WHAT NEEDS TO BE DONE: The lines you need are those holding the word "missed"; pull them from the material.

GIVEN RECORDS:
{"compound": "non-crystalline SiCN hydrogenated to 39 at.% H (cell formula Si36N22C28H54)", "system": "one Kr atom", "method": "transition-state theory on r2SCAN on r2SCAN+rVV10 geometries", "remark": "not checked against measurements; the glass is a bond-switching model; uncertain by an order of magnitude or more; a real film may be far more permeable", "lg P at 25 °C (permeability P in mol/(m·s·Pa), dilute permeant, median over 5 cells)": -34.8, "lg P at 200 °C (permeability P in mol/(m·s·Pa), dilute permeant, median over 5 cells)": -27.2, "lg P at 400 °C (permeability P in mol/(m·s·Pa), dilute permeant, median over 5 cells)": -23.3}
{"compound": "amorphous porous organosilicate (SiCOH) with a 2:3 molar ratio of methyl groups to silicon (Si27C18O45H54 structural model)", "system": "one HF molecule, at one cell's bottleneck, centred 2.56 Å from the nearest atom of the undisturbed glass, closest contact H to H 1.92 Å", "method": "transition-state theory on r2SCAN+rVV10", "remark": "not checked against measurements; the glass is a bond-switching model; a lower path may be missing; uncertain by an order of magnitude or more; a real film may be far more permeable", "log10 of that cell's dilute-gas permeability in mol/(m s Pa) at 200 °C": -11.7, "log10 of that cell's dilute-gas permeability in mol/(m s Pa) at 400 °C": -12.1}
{"compound": "amorphous Zr2Al2O7", "system": "one He atom", "method": "transition-state theory on PBE0-D3(BJ) on r2SCAN+rVV10 geometries", "remark": "not checked against measurements; a learned potential made the glass; uncertain by an order of magnitude or more; a real film may be far more permeable", "lg P at 25 °C (permeability P in mol/(m·s·Pa), dilute permeant, median over 5 cells)": -47.2, "lg P at 200 °C (permeability P in mol/(m·s·Pa), dilute permeant, median over 5 cells)": -34.7, "lg P at 400 °C (permeability P in mol/(m·s·Pa), dilute permeant, median over 5 cells)": -28.4}
{"compound": "normal-density amorphous SiO2 generated by bond switching", "system": "one CH4 molecule, at one cell's bottleneck, in a ring of 7 Si and 7 O atoms, centred 2.22 Å from the nearest atom of the undisturbed glass, closest contact H to O 2.11 Å", "method": "transition-state theory on r2SCAN+rVV10", "remark": "not checked against measurements; the glass is a bond-switching model; uncertain by an order of magnitude or more; a real film may be far more permeable", "log10 of that cell's dilute-gas permeability in mol/(m s Pa) at 25 °C": -46.9, "log10 of that cell's dilute-gas permeability in mol/(m s Pa) at 200 °C": -35.3, "log10 of that cell's dilute-gas permeability in mol/(m s Pa) at 400 °C": -29.4, "log10 of that cell's dilute-gas permeability in mol/(m s Pa) at 900 °C": -23.4}
{"compound": "silicon (amorphous, hydrogenated, 10 at.% H, cell formula H12Si108)", "system": "one N2 molecule", "method": "transition-state theory on r2SCAN on r2SCAN+rVV10 geometries", "remark": "not checked against measurements; a learned potential made the glass; for the intact gas, which may also react with the glass; may be too low, as a cell with no path isn't counted; uncertain by an order of magnitude or more; a real film may be far more permeable; in some cells the gas is partly an ion, which semilocal DFT favours", "lg P at 25 °C (permeability P in mol/(m·s·Pa), dilute permeant, median over 3 cells)": -63.8, "lg P at 200 °C (permeability P in mol/(m·s·Pa), dilute permeant, median over 3 cells)": -46.0, "lg P at 400 °C (permeability P in mol/(m·s·Pa), dilute permeant, median over 3 cells)": -36.9}

First-principles data

near-interfacial V_O in an amorphous Al₂O₃/In₃GaZn₂O₈ bilayer, both layers amorphous, distance to interface 2 = 4.2 Å, in a-Al₂O₃, Al coordination number 3
functional: HISS
remark: one site in one model; one charge is only metastable; not converged with the cell's size; an unsure charge correction; a lower structure may be missing; the same calculation in HSE06 missed its lab check
+2/+1 CTL referenced to the VBM of amorphous In₃GaZn₂O₈: 5.20 eV
+2/0 CTL referenced to the VBM of amorphous In₃GaZn₂O₈: 4.55 eV

H_i near the a-HfO₂/a-In₃GaZn₂O₈ interface, 6.3 Å inside a-In₃GaZn₂O₈ from interface 1, coordinated by 1 O (q = +1) or 2 In (q = -1)
functional: HSE06
remark: one site in one model; one charge is only metastable; this method missed its lab check
+1/0 CTL referenced to the VBM of amorphous In₃GaZn₂O₈: 5.17 eV
E_C − E_t (+1/0, a-In₃GaZn₂O₈): -2.90 eV
+1/0 CTL referenced to the VBM of amorphous HfO₂: 5.33 eV
E_C − E_t (+1/0, a-HfO₂): 0.23 eV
DFT results

* tetragonal Sr₃Mg₄Y (P4/mmm): SevenNet-l3i5 (machine-learned potential) V/N 34.3 Å³ per atom
* monoclinic Cu₂HgSnTe₄ (C2): SevenNet-l3i5 (machine-learned potential) V/N 31.2 Å³ per atom
* rhombohedral TiNb₂Ru₄Al (R-3m), (0001) plane strained biaxially by +1%: SevenNet-0 (machine-learned potential) V/N 15.2 Å³ per atom
* rhombohedral Ga₃AlNAs₃ (R3m): LAK V/N 20.8 Å³ per atom
* tetragonal germanium difluoride (GeF₂) (P4/nmm): HISS V/N 12.5 Å³ per atom; vs observed: GeF2 (P212121): volume 16.73 Å³/atom (diffraction)
* HfOs4Zn2Ge (P4/mmm): vdW-DF2 V/N 16.1 Å³ per atom
* Ag3PO4 (P-43n), +0.8% uniaxial strain along [001]: MACE-MPA-0 (machine-learned potential) V/N 14.4 Å³ per atom; vs observed: unstrained Ag3PO4 (P-43n): volume 13.68 Å³/atom (diffraction)
* Ru3Co2Rh3 (Pmm2), at 2.5 GPa: PET-OMat-S (machine-learned potential) V/N 13.0 Å³ per atom
* monoclinic Ni₂Co₃RuSi₄ (C2/m): r2SCAN meta-GGA V/N 11.9 Å³ per atom
* monoclinic AgAu₇CuSn₂ (Cm), -2.25% axial strain in the [100] direction: PET-OMat-S (machine-learned potential) V/N 19.2 Å³ per atom
* Ag2Ge3 (P63/mmc): DFT (PBEsol) V/N 19.5 Å³ per atom
* trigonal Ni₅BiIn₉ (P31m): PET-OMat-S (machine-learned potential) V/N 20.5 Å³ per atom
* Li2HgGeS3Se (P1), P1 order with 67% unlike pairs: r2SCAN meta-GGA V/N 22.4 Å³ per atom
* tetragonal copper nitroprusside (FeCuC₅N₆O): DFT (PBEsol) V/N 19.2 Å³ per atom
* tetragonal Hf₂Cu₂GeSiSb₂ (P-4m2): PET-OMat-S (machine-learned potential) V/N 18.4 Å³ per atom
* monoclinic MgZnSSe (Pm), (001) plane strained biaxially by -0.8%: PET-MAD-S 1.6+D3(BJ) (machine-learned potential) V/N 22.1 Å³ per atom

THE COMPLETED TASK:
remark: one site in one model; one charge is only metastable; not converged with the cell's size; an unsure charge correction; a lower structure may be missing; the same calculation in HSE06 missed its lab check
remark: one site in one model; one charge is only metastable; this method missed its lab check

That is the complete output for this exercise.